[Opening Document section section]

## Writing a Conic in Canonical Form

Given the equation of a conic of the form
$Ax_1^2+Bx_1x_2 +Cx^2_2=k$
we can write in matrix form as
$(x_1.x_2)\left( \begin{array}{cc} A & B/2 \\ B/2 & C \end{array} \right)\begin{pmatrix}x_1\\x_2\end{pmatrix}=k$

We can find the eigenvalues and eigenvectors of the matrix above and express the conic in the canonical form
$A'y_1^2+B'y_2^2=C'$
.
Example: Write the conic
$5x_1^2+4x_1x_2+8x_2^2=9$
in canonical form.

[Closing Document section section]

Tasks for this exercise:
(1) List every equation in the text on writing a conic in canonical form that is written without a matrix, in order of appearance.
(2) In one to three sentences, please explain how the text on writing a conic in canonical form goes from the first equation it gives to the canonical form.

[Opening Provided material section]

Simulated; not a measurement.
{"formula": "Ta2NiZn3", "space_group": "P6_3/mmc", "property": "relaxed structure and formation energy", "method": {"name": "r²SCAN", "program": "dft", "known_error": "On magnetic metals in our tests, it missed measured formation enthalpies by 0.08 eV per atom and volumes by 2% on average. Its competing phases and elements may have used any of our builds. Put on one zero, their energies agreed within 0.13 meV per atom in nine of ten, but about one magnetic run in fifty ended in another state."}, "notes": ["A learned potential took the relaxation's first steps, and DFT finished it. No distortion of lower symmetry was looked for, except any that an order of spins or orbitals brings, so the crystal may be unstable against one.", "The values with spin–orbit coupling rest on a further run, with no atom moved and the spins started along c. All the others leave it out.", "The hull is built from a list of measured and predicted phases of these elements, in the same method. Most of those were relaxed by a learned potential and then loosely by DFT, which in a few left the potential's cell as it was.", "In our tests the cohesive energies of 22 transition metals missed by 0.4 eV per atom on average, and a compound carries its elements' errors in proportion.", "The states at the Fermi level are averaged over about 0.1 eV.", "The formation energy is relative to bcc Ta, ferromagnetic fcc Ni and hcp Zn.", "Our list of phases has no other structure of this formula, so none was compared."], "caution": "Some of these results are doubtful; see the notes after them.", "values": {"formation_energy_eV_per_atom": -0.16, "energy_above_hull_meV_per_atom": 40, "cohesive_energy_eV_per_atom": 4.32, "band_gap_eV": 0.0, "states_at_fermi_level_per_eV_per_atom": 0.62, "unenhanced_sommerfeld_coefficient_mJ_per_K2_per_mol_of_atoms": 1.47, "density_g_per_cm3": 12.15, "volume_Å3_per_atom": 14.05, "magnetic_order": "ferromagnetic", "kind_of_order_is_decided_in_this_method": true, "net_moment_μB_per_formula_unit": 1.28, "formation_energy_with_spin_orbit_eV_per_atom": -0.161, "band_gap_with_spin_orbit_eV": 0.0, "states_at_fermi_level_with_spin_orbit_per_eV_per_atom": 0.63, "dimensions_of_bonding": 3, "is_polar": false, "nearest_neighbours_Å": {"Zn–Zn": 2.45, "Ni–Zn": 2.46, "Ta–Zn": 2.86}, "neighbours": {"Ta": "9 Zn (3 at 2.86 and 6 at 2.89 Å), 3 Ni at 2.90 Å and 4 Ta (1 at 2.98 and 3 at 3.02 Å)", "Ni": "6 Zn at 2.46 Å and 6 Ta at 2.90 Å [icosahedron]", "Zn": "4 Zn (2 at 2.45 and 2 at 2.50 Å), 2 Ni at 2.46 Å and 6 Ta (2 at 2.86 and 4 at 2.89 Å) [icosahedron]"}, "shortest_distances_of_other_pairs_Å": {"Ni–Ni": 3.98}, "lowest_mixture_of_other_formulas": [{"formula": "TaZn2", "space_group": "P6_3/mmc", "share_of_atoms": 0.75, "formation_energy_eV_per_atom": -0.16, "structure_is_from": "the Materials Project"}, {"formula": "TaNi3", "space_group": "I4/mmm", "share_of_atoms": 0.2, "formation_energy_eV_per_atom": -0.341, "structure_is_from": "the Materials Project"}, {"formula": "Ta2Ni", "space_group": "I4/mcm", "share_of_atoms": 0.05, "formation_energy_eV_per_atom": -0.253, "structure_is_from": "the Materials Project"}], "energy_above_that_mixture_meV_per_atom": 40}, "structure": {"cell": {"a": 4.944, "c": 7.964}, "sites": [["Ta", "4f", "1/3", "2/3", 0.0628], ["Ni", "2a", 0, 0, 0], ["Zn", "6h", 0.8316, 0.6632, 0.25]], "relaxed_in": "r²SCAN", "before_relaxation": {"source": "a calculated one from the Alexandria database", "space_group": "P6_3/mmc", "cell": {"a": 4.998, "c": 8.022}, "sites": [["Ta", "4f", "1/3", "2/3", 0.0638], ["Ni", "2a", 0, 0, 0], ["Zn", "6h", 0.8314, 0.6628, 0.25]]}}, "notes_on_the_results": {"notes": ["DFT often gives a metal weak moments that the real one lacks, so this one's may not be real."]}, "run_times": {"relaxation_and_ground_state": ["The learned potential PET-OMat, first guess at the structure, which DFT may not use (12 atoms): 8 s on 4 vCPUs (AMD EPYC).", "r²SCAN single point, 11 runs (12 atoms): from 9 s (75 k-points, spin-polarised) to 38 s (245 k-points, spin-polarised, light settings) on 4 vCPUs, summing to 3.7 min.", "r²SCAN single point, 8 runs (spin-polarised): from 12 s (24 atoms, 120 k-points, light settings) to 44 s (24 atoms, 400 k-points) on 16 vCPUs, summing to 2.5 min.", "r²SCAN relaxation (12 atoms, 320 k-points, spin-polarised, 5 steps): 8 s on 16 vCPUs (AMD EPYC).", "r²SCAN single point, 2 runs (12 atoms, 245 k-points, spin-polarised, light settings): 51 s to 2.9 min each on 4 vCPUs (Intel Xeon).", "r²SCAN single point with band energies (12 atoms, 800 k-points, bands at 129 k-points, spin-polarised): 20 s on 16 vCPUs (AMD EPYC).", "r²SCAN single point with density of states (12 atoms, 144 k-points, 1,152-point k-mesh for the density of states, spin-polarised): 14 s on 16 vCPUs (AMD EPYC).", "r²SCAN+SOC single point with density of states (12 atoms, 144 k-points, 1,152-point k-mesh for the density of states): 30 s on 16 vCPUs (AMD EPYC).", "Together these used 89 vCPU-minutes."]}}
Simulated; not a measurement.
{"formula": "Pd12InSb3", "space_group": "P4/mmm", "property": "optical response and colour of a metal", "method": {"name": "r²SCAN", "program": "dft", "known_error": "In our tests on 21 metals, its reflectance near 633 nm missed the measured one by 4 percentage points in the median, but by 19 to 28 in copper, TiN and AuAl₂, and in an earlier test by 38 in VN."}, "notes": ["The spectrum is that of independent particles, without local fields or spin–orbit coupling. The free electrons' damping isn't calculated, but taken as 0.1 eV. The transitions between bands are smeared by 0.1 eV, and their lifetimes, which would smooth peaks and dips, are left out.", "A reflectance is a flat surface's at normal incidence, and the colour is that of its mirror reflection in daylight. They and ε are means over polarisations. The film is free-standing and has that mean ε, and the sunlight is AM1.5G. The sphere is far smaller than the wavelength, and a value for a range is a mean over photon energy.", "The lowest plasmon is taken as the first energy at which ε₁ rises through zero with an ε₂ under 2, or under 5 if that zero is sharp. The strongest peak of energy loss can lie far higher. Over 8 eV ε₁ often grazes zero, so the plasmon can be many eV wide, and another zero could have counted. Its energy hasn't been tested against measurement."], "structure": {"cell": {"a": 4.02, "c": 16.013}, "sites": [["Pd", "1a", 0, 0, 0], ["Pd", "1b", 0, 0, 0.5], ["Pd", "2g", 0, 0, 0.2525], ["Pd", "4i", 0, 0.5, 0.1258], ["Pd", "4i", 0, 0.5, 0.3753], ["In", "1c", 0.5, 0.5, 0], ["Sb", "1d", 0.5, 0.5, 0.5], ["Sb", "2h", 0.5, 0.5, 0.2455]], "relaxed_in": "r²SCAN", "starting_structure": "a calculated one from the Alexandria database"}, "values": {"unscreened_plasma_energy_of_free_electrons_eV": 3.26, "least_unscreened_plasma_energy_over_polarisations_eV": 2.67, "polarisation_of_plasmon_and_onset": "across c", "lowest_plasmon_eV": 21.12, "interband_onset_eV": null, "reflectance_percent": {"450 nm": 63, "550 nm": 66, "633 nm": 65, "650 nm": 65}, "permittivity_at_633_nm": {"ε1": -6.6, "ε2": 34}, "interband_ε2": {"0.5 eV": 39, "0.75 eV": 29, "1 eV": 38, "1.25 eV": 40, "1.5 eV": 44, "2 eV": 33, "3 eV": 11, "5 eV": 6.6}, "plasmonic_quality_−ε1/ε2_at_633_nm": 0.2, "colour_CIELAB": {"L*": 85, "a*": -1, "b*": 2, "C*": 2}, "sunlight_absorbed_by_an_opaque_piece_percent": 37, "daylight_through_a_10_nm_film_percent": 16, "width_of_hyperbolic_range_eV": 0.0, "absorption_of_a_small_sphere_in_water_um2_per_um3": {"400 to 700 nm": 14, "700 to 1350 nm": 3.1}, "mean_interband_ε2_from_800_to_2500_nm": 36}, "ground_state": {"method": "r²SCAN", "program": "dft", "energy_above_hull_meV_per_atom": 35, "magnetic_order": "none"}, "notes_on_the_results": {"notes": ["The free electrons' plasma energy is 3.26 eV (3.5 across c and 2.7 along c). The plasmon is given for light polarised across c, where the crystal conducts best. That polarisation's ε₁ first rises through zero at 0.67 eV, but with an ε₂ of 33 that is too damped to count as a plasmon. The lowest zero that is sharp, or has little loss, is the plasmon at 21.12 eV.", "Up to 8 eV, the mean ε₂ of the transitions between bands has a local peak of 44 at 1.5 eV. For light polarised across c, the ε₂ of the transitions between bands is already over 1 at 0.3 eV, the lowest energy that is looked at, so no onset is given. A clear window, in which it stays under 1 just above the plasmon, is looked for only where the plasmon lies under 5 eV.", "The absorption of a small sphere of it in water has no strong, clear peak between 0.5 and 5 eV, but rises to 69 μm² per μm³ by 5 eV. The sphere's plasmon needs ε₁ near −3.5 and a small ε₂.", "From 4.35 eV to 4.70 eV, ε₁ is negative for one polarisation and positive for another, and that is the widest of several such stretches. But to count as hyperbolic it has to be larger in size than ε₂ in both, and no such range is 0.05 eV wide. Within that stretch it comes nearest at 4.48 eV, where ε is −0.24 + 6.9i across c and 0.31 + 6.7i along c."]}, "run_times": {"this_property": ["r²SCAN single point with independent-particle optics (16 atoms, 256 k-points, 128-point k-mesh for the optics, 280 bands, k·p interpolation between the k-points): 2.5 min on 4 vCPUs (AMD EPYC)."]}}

[Closing Provided material section]
[Opening Provided material section]

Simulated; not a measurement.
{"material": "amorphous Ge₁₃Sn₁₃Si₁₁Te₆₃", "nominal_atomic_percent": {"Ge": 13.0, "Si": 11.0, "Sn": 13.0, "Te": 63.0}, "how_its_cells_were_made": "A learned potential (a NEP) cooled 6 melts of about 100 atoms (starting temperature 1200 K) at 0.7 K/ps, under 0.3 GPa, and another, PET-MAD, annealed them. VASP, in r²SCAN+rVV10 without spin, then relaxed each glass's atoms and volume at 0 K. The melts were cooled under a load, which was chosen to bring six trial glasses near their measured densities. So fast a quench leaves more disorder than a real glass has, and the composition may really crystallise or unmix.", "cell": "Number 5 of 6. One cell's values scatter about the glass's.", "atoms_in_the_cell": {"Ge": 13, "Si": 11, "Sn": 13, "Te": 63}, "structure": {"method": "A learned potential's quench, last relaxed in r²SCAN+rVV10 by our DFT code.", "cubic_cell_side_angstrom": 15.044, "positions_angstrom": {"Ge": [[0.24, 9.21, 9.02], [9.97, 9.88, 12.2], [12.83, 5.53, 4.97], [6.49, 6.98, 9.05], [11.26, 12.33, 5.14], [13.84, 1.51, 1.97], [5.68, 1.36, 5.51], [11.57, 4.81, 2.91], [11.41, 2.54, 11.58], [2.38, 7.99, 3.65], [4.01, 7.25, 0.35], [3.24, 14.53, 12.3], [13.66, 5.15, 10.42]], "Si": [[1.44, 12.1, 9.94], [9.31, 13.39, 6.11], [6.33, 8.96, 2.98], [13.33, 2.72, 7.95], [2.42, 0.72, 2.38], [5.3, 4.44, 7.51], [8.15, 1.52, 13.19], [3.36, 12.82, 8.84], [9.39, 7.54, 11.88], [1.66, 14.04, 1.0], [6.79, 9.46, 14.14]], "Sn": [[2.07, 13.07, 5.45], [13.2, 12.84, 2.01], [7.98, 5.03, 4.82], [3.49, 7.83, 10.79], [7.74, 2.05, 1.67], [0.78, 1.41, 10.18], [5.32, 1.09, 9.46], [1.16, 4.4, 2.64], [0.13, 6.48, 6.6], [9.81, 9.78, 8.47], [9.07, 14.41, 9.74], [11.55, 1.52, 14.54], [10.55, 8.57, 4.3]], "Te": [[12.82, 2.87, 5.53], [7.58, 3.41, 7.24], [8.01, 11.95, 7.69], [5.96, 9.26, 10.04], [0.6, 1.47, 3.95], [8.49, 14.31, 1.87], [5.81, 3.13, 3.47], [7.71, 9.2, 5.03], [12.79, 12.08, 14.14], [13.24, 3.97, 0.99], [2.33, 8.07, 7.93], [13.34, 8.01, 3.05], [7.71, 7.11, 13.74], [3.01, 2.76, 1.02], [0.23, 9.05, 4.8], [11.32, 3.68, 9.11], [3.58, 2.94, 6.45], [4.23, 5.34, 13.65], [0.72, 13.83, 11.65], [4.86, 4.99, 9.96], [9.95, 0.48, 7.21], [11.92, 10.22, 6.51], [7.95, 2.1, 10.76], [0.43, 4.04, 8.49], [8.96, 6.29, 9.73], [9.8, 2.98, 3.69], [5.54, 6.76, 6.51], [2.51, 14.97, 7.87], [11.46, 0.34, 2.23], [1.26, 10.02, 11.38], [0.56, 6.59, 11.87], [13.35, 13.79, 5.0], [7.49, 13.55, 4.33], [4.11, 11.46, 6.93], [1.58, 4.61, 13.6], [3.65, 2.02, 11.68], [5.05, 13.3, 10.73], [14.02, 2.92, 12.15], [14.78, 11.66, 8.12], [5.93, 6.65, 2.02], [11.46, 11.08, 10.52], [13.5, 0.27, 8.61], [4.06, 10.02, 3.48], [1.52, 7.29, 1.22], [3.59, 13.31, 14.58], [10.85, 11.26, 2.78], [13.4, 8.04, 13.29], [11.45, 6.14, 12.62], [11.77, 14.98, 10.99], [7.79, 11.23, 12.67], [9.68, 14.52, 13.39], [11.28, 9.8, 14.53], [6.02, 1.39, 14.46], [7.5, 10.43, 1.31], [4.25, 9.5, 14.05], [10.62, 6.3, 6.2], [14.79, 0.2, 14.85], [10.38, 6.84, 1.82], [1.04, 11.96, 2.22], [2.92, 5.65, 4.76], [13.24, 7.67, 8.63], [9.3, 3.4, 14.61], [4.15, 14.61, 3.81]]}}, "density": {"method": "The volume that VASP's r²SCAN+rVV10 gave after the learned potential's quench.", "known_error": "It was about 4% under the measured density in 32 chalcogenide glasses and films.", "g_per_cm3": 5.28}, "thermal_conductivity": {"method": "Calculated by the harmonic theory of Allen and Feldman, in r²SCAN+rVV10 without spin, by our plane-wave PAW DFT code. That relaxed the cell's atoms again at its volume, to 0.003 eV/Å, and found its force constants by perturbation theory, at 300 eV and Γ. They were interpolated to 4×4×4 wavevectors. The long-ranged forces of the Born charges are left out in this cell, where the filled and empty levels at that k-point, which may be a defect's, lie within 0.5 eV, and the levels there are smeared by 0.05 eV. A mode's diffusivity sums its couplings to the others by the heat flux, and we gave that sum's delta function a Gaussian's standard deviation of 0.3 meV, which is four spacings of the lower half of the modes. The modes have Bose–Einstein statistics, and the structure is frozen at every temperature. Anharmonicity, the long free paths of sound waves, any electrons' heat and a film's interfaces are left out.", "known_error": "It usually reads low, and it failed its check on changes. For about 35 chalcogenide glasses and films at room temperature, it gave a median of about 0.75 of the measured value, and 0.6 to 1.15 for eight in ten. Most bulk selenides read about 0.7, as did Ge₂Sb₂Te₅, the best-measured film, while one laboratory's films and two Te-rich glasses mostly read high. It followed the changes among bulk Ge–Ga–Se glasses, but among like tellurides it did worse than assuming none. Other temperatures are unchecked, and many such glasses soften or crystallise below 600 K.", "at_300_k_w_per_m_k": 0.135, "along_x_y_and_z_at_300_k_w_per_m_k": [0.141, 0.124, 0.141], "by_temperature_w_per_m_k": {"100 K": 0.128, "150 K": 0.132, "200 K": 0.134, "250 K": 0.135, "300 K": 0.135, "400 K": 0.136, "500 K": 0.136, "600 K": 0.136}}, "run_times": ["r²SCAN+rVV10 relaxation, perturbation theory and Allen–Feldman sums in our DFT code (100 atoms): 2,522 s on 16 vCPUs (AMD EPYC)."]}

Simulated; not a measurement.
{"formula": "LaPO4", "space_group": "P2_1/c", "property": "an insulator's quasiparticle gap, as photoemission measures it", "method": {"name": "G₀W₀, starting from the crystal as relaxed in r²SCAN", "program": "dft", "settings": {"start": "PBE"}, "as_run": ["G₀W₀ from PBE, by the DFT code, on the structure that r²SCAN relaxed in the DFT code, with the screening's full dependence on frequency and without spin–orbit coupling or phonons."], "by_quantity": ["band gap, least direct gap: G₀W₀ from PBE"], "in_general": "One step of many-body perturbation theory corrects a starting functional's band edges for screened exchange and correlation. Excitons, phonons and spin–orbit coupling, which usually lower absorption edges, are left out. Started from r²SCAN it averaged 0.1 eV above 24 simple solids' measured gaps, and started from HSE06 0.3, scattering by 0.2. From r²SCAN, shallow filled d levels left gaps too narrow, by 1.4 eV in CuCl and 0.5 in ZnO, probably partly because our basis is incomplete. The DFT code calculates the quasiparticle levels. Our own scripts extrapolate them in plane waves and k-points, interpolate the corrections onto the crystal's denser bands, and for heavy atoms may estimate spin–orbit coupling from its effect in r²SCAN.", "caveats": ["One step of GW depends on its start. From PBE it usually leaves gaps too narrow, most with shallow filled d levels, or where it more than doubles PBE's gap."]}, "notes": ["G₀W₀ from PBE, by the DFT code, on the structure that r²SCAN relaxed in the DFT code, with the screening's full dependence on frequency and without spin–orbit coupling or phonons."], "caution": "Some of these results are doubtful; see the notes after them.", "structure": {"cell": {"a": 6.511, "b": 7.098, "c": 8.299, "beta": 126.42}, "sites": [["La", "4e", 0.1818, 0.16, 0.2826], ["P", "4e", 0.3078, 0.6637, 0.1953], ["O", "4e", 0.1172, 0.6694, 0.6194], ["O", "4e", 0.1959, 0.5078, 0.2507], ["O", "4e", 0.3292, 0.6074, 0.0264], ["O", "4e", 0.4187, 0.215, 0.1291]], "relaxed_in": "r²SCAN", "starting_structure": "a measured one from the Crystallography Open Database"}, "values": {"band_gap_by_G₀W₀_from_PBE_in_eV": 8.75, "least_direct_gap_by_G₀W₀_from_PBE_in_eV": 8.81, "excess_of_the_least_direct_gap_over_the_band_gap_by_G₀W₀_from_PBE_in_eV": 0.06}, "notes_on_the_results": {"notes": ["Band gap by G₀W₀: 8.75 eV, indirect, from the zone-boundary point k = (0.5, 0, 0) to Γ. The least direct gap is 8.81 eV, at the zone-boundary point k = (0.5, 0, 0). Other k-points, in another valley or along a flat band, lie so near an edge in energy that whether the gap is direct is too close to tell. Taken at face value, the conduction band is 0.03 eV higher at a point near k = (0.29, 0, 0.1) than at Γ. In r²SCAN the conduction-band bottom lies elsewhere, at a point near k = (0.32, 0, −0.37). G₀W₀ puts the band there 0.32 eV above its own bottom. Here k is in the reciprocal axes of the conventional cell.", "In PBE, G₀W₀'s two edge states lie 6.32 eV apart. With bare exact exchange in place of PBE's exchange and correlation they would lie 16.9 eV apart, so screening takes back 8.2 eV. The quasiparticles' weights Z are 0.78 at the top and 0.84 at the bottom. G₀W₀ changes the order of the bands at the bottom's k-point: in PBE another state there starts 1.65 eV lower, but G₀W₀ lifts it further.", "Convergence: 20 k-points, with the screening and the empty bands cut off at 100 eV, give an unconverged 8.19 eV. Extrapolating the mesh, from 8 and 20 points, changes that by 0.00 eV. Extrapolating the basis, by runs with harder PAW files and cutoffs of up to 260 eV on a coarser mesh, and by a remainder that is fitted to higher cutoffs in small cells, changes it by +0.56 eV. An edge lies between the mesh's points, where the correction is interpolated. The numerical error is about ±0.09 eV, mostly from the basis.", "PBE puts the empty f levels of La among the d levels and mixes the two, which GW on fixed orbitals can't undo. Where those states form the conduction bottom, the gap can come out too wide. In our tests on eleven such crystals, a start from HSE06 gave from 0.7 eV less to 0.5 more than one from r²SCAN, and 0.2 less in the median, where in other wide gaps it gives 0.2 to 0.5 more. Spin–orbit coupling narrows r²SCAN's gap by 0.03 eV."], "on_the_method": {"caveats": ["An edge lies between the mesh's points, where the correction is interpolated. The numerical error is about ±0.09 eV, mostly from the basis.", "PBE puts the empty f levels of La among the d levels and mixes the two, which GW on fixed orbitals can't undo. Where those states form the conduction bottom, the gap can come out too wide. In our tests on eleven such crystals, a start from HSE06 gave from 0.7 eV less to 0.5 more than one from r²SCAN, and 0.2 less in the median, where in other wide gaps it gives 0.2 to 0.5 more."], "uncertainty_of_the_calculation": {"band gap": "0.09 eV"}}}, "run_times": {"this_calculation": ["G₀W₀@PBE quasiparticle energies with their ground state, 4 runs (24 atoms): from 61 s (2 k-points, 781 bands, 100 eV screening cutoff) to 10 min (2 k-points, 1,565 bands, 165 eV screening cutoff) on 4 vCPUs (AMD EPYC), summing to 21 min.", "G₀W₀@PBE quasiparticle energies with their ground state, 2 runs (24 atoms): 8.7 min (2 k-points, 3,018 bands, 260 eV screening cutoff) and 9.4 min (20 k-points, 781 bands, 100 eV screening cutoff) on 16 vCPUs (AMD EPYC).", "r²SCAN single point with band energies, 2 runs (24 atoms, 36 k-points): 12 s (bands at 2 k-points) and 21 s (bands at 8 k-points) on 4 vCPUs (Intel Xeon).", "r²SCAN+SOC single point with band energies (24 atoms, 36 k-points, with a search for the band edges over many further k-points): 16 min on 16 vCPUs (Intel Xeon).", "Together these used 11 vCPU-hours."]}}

[Closing Provided material section]

Outputs by task:
(1)
- $Ax_1^2+Bx_1x_2 +Cx^2_2=k$
- $A'y_1^2+B'y_2^2=C'$
- $5x_1^2+4x_1x_2+8x_2^2=9$

(2) The equation is first written in matrix form, using the matrix with rows A, B/2 and B/2, C. The eigenvalues and eigenvectors of this matrix can then be found and the conic expressed in the canonical form $A'y_1^2+B'y_2^2=C'$.